Earl leads the team through the first four games with five points, one goal and four assists. Pavelski is not far behind, averaging one point a game with three goals and one assist.
The impact of the line — consisting of Pavelski, Earl and team captain Adam Burish — was never more evident than last weekend. In the two games against St. Cloud, the three combined for two goals and five assists.
"That whole line played well," head coach Mike Eaves said at a Monday press conference. "If you're going to be a good player at this level, you have to rely on the people you play with and they were pretty fun to watch."
In the Badgers' 3-1 win Saturday night, Pavelski and Earl each notched a point in all three Badger goals.
Earl and Pavelski both assisted on Ryan MacMurchy's first period goal and Earl earned an assist on each of Pavelski's two goals.
Watch for that line to lead the Badgers — both scoring goals and opening opportunities for other lines — throughout the season.
"They'll make it easier for us," Eaves said. "If we have all our lines firing, we can be as good as anybody. I think we'll get to that point."
WCHA schedule puts UW at home early: For the second-straight season, the Badgers’ schedule has them at home in the early stages of Western Collegiate Hockey Association play.
After a road series with St. Cloud last weekend, the home series with Alaska-Anchorage marks the beginning of a stretch that will see UW at home in three of the next four weekends.
Wisconsin will host UAA before going on the road to North Dakota. That series will be their last road trip until Thanksgiving break.

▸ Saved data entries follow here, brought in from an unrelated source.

formula & case & method & remark & minimum segregation energy over all sites, relative to a substitutional site in bulk NiAl (negative if bound) [eV] \\
\hline
Ni→Al substitution (Ni in place of Al) at the Σ3 (112)[1$\bar{1}$0] symmetric tilt GB in CsCl-structure NiAl & antisite coverage of 1 atom per 0.80 nm² & RPBE & not checked against measurements & -0.40 \\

Computed values

## Hg [R-3m], no spin
r2SCAN meta-GGA results
atomic volume: 27.0 Å³/atom
experiment: Hg (R-3m): volume = 23.35 Å³/atom (diffraction)

## (001) CuPt$_2$Zr surface [Pmmn]
r2SCAN meta-GGA results
surface formation energy: 1.52 J/m^2

## (100) Bi$_2$SnRh$_3$ surface [Cmcm]
r2SCAN meta-GGA results
surface formation energy: 0.99 J/m^2

## HgZn2Se2S [Cmc21]
HSE06 hybrid DFT results
calculated minimum direct band gap: 1.72 eV

## BaCo$_3$P$_4$O$_{14}$ [P2$_1$/c]
r2SCAN+U results
atomic volume: 12.1 Å³/atom
experiment: volume = 11.99 Å³/atom (293 K, diffraction)

## wolframite-type MoZnO$_4$, nickel substitutional on zinc
the study of a defect in HSE06 (with r2SCAN's lattice and size correction) results
E$_C$ − E$_D$ (HSE06): 3.07 eV
HSE06 defect acceptor level above the VBM: 3.49 eV
distance of the deepest charge transition level from the closer band edge, calculated with HSE06: 0.65 eV

## Ca3AlO [Pm-3m], (110) surface
r2SCAN meta-GGA results
surface formation energy: 0.87 J/m^2

## (20-21) MoNa$_3$Cl$_6$ surface [P-31c]
r2SCAN+U+rVV10 results
surface formation energy: 0.30 J/m^2

## BeNa$_2$SiO$_4$ [Pca2$_1$]
r2SCAN meta-GGA results
rigidity modulus: 62 GPa
Young's modulus E: 154 GPa

## (311) ZrCs$_2$O$_3$ surface [Cmcm]
r2SCAN+rVV10 results
surface formation energy: 0.57 J/m^2

## Al$_6$Sr$_5$ [P-6m2]
r2SCAN meta-GGA results
mass density: 3.13 g/cm³
ΔE vs. competing phases: 21 meV atom⁻¹
atomisation energy per atom: 3.03 eV/atom
density of states at the Fermi level: 0.59 per eV per atom

## (105) Rh$_2$CaGe$_2$ surface [I4/mmm]
DFT-LDA results
electron work function: 3.80 eV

"Well, it's pretty much been our course of scheduling for the last couple of years so we're used to it," Eaves said.
Last year, the Badgers played four of their first six conference series at home, which helped them jump out to an early lead, before fizzling down the stretch.
Wisconsin will see a similar stretch towards the end of this season, when four of its six series in January and February are on the road.
But, similar to how the football team has to deal with not having a bye week until the end of the Big Ten season, the hockey team isn't dwelling on the things it cannot control — which right now means winning at home and putting up early WCHA points.
"We just have to control the things we can control," Eaves said. "We want to win every game, but if you look at the big picture it is important to put those points in the barn early."
League-wide instant replay scheduled to begin: After experimenting with instant replay at Denver and Colorado College last season, the WCHA — and the NCAA — decided to implement it for the 2005-06 season.
However, delays in getting the equipment delivered and set up at all WCHA arenas has postponed replay thus far.
But the use of replay to confirm the scoring of controversial goals is scheduled to begin with WCHA action this weekend.
"Last year with DU and CC having it, it proved to be an advantageous thing just because the fact that your getting the right calls," Eaves said. "Now that everybody in the league will have it … in important situations, they'll make the right calls, so I'm excited for it."
In other talks of changing rules, Eaves was asked if he ever expected the NCAA to institute a shootout, like the NHL has added at the end of overtimes to nix ties.
"I think the fact remains, how does it affect RPI? Until they figure out how to get around that, I don't think we'll see it in the college game," Eaves said.
Wisconsin has played to three overtimes in just four games this season, tying once.